→ **YOUR ASSIGNMENT**:
Please return the lines of the data that contain "level".

→ **THE DATA**:
At the r2SCAN+rVV10 level, WMo3S3Se5 [Pm] shows a calculated maximum bandgap in the neighbourhood of the Fermi energy of 0.899 eV and a calculated E_gap (HOMO-LUMO) of 0.899 eV.
When GeS0.25Se0.75 (alloy, Pnma) is measured, the band gap is 1.27 eV (nanostructure, diffuse reflectance). According to LDA, Ga_{Ge} (site 4 of 4) in Ge4SSe3 [P2_1] (1 of 16 replaced) has a calculated maximum bandgap in the neighbourhood of the Fermi energy of 0.593 eV and a calculated E_gap (HOMO-LUMO) of 0.000 eV.
At the r2SCAN level, V_{S}^× (site 3 of 3) in W3MoS6Se2 [P-6m2] (36-site supercell) shows a calculated maximum bandgap in the neighbourhood of the Fermi energy of 0.422 eV and a calculated E_gap (HOMO-LUMO) of 0.000 eV.
According to sX-LDA, Mn_{Fe} in langasite-type Sr3Fe3Si2SbO14 (1 of 6 replaced) (remark: not the ground state) has a calculated maximum bandgap in the neighbourhood of the Fermi energy of 3.331 eV, a calculated E_gap (HOMO-LUMO) of 3.331 eV, a cell spin magnetic moment of 29 μ_B and a maximum local spin moment of 4.497 μ_B.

→ **COMPLETED TASK**:
At the r2SCAN+rVV10 level, WMo3S3Se5 [Pm] shows a calculated maximum bandgap in the neighbourhood of the Fermi energy of 0.899 eV and a calculated E_gap (HOMO-LUMO) of 0.899 eV.
At the r2SCAN level, V_{S}^× (site 3 of 3) in W3MoS6Se2 [P-6m2] (36-site supercell) shows a calculated maximum bandgap in the neighbourhood of the Fermi energy of 0.422 eV and a calculated E_gap (HOMO-LUMO) of 0.000 eV.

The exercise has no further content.